> **WORK TO COMPLETE**
Could you return all of the data exactly as given?

> **GIVEN DATA**
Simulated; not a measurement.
{"formula": "KF", "space_group": "Fm-3m", "property": "the electronic and static permittivities, Born charges and optical vibrations at Γ", "method": {"name": "the dielectric response, starting from the crystal as relaxed in PBE+D3", "program": "our DFT code", "run_in": "PBE+D3", "as_run": ["Our DFT code calculated the response to a field and the vibrations at Γ by perturbation theory in PBE+D3, for the relaxed crystal."], "by_quantity": ["birefringence: PBE+D3, of the electrons alone, at long wavelengths; in size", "refractive index: PBE+D3, of the electrons alone, at long wavelengths"], "in_general": "Perturbation theory gives the electronic permittivity and, except in most magnets, the Born charges. Where it can't take the ground state's functional, another stands in. Harmonic vibrations give the ions' part. Against measurements, r²SCAN's electronic permittivity was typically 5% off (HSE06's 2%), at worst 31% high or 66% low, and the top frequency 3%. Across 120 crystals, r²SCAN's static permittivity was typically 4% off below 20, and 21% above. Our DFT code gives the electrons' response and force constants. A repeat uses VASP. Our own scripts take slopes where runs give only forces or Berry phases, impose symmetry and sum rules, find the modes, and apply Gonze and Lee's formulas."}, "notes": ["Our DFT code calculated the response to a field and the vibrations at Γ by perturbation theory in PBE+D3, for the relaxed crystal."], "values": {"electronic_permittivity": 1.99, "static_permittivity": 5.9, "refractive_index": 1.409, "birefringence": 0, "lowest_optical_vibration_at_Γ_in_cm⁻¹": 183, "highest_vibration_at_Γ_without_the_longitudinal_shift_in_cm⁻¹": 183, "highest_vibration_at_Γ_with_the_longitudinal_shift_in_cm⁻¹": 315}, "structure": {"cell": {"a": 5.346}, "sites": [["K", "4a", 0, 0, 0], ["F", "4b", 0.5, 0.5, 0.5]], "relaxed_in": "PBE+D3", "starting_structure": "a measured one from the Crystallography Open Database"}, "notes_on_the_results": {"notes": ["Electronic permittivity ε∞, with the ions held: 1.99. Well below the gap and above the vibrations, the mean gives a refractive index of 1.409.", "Born charges in e, as means over directions: K +1.14, F −1.14.", "Static permittivity, with the ions free and the cell held: 5.87. The ions' part comes from the vibration at 183 cm⁻¹, whose kinetic energy is 67% F and 33% K.", "Optical vibrations at Γ, without the longitudinal shift, in cm⁻¹: 183* (×3). Those marked * are infrared-active. With the field that a long polar wave brings, the highest frequency in any direction is 315 cm⁻¹."]}, "run_times": {"this_calculation": ["Our DFT code, PBE+D3 DFPT Γ-point phonons, permittivity and Born charges with their ground state (2 atoms, 6×6×6 k-mesh): 3 s on 4 vCPUs (Intel Xeon)."]}}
[-5.858, -5.748, 19.607], [-3.292, -1.102, 19.627], [-12.117, -12.004, 19.618], [-8.478, -10.444, 19.61], [-2.241, -4.198, 19.608], [-6.915, -2.648, 19.616], [-7.162, -8.089, 20.542], [-3.524, -6.522, 20.566], [-8.201, -4.974, 20.55], [-5.633, -0.32, 20.587], [-6.148, -11.216, 20.572], [-10.812, -9.66, 20.563], [-4.576, -3.423, 20.593], [-0.951, -1.865, 20.56], [-6.661, -9.67, 21.498], [-3.006, -8.063, 21.474], [-7.665, -6.528, 21.458], [-5.108, -1.878, 21.531], [-1.479, -0.324, 21.493], [-10.326, -11.213, 21.501], [-4.048, -4.982, 21.512], [-8.727, -3.406, 21.462]]}}], "notes_on_the_results": {"notes": ["in cells 1 and 2 the two interfaces together are rich in the semiconductor's anions, as the search could choose among a face's endings and add atoms; a real contact with fewer to draw on could have another barrier", "in 1 of its 2 cells the two crystals have mixed, so the interface isn't abrupt: the barrier there is that of the mixed layer found, and not of the contact's own crystal and face, and the interface energy includes the heat of that reaction, as far as this thin cell and short search let it go", "the search could add or remove atoms at the chemical potentials given, as if from a reservoir, and the interface energy includes what that gained; had the two crystals been their only source, with pure elements left over or the alloy's proportions shifted, the same cells would give 1.35 J/m², or less if those elements reacted in turn", "along (001) this ordered alloy is a stack of pure planes, and the search tried only three of each face's four endings, so which parent compound's layer meets the contact, and a surplus of up to a plane, may come from that limit or from only a slight preference"]}, "run_times": ["structure search with the learned potential PET-MAD, 6 runs (101 to 209 atoms): 520 to 1,356 s each on 16 vCPUs (AMD EPYC, Intel Xeon).", "r²SCAN relaxation in our DFT code, 2 runs (178 to 209 atoms): 204 to 562 s each on 16 vCPUs (AMD EPYC).", "r²SCAN single point in our DFT code (178 atoms): 684 s on 60 vCPUs (Intel Xeon).", "r²SCAN single point in our DFT code (209 atoms): 91 s on 60 vCPUs (AMD EPYC)."]}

> **TASK SOLUTION**
Simulated; not a measurement.
{"formula": "KF", "space_group": "Fm-3m", "property": "the electronic and static permittivities, Born charges and optical vibrations at Γ", "method": {"name": "the dielectric response, starting from the crystal as relaxed in PBE+D3", "program": "our DFT code", "run_in": "PBE+D3", "as_run": ["Our DFT code calculated the response to a field and the vibrations at Γ by perturbation theory in PBE+D3, for the relaxed crystal."], "by_quantity": ["birefringence: PBE+D3, of the electrons alone, at long wavelengths; in size", "refractive index: PBE+D3, of the electrons alone, at long wavelengths"], "in_general": "Perturbation theory gives the electronic permittivity and, except in most magnets, the Born charges. Where it can't take the ground state's functional, another stands in. Harmonic vibrations give the ions' part. Against measurements, r²SCAN's electronic permittivity was typically 5% off (HSE06's 2%), at worst 31% high or 66% low, and the top frequency 3%. Across 120 crystals, r²SCAN's static permittivity was typically 4% off below 20, and 21% above. Our DFT code gives the electrons' response and force constants. A repeat uses VASP. Our own scripts take slopes where runs give only forces or Berry phases, impose symmetry and sum rules, find the modes, and apply Gonze and Lee's formulas."}, "notes": ["Our DFT code calculated the response to a field and the vibrations at Γ by perturbation theory in PBE+D3, for the relaxed crystal."], "values": {"electronic_permittivity": 1.99, "static_permittivity": 5.9, "refractive_index": 1.409, "birefringence": 0, "lowest_optical_vibration_at_Γ_in_cm⁻¹": 183, "highest_vibration_at_Γ_without_the_longitudinal_shift_in_cm⁻¹": 183, "highest_vibration_at_Γ_with_the_longitudinal_shift_in_cm⁻¹": 315}, "structure": {"cell": {"a": 5.346}, "sites": [["K", "4a", 0, 0, 0], ["F", "4b", 0.5, 0.5, 0.5]], "relaxed_in": "PBE+D3", "starting_structure": "a measured one from the Crystallography Open Database"}, "notes_on_the_results": {"notes": ["Electronic permittivity ε∞, with the ions held: 1.99. Well below the gap and above the vibrations, the mean gives a refractive index of 1.409.", "Born charges in e, as means over directions: K +1.14, F −1.14.", "Static permittivity, with the ions free and the cell held: 5.87. The ions' part comes from the vibration at 183 cm⁻¹, whose kinetic energy is 67% F and 33% K.", "Optical vibrations at Γ, without the longitudinal shift, in cm⁻¹: 183* (×3). Those marked * are infrared-active. With the field that a long polar wave brings, the highest frequency in any direction is 315 cm⁻¹."]}, "run_times": {"this_calculation": ["Our DFT code, PBE+D3 DFPT Γ-point phonons, permittivity and Born charges with their ground state (2 atoms, 6×6×6 k-mesh): 3 s on 4 vCPUs (Intel Xeon)."]}}
[-5.858, -5.748, 19.607], [-3.292, -1.102, 19.627], [-12.117, -12.004, 19.618], [-8.478, -10.444, 19.61], [-2.241, -4.198, 19.608], [-6.915, -2.648, 19.616], [-7.162, -8.089, 20.542], [-3.524, -6.522, 20.566], [-8.201, -4.974, 20.55], [-5.633, -0.32, 20.587], [-6.148, -11.216, 20.572], [-10.812, -9.66, 20.563], [-4.576, -3.423, 20.593], [-0.951, -1.865, 20.56], [-6.661, -9.67, 21.498], [-3.006, -8.063, 21.474], [-7.665, -6.528, 21.458], [-5.108, -1.878, 21.531], [-1.479, -0.324, 21.493], [-10.326, -11.213, 21.501], [-4.048, -4.982, 21.512], [-8.727, -3.406, 21.462]]}}], "notes_on_the_results": {"notes": ["in cells 1 and 2 the two interfaces together are rich in the semiconductor's anions, as the search could choose among a face's endings and add atoms; a real contact with fewer to draw on could have another barrier", "in 1 of its 2 cells the two crystals have mixed, so the interface isn't abrupt: the barrier there is that of the mixed layer found, and not of the contact's own crystal and face, and the interface energy includes the heat of that reaction, as far as this thin cell and short search let it go", "the search could add or remove atoms at the chemical potentials given, as if from a reservoir, and the interface energy includes what that gained; had the two crystals been their only source, with pure elements left over or the alloy's proportions shifted, the same cells would give 1.35 J/m², or less if those elements reacted in turn", "along (001) this ordered alloy is a stack of pure planes, and the search tried only three of each face's four endings, so which parent compound's layer meets the contact, and a surplus of up to a plane, may come from that limit or from only a slight preference"]}, "run_times": ["structure search with the learned potential PET-MAD, 6 runs (101 to 209 atoms): 520 to 1,356 s each on 16 vCPUs (AMD EPYC, Intel Xeon).", "r²SCAN relaxation in our DFT code, 2 runs (178 to 209 atoms): 204 to 562 s each on 16 vCPUs (AMD EPYC).", "r²SCAN single point in our DFT code (178 atoms): 684 s on 60 vCPUs (Intel Xeon).", "r²SCAN single point in our DFT code (209 atoms): 91 s on 60 vCPUs (AMD EPYC)."]}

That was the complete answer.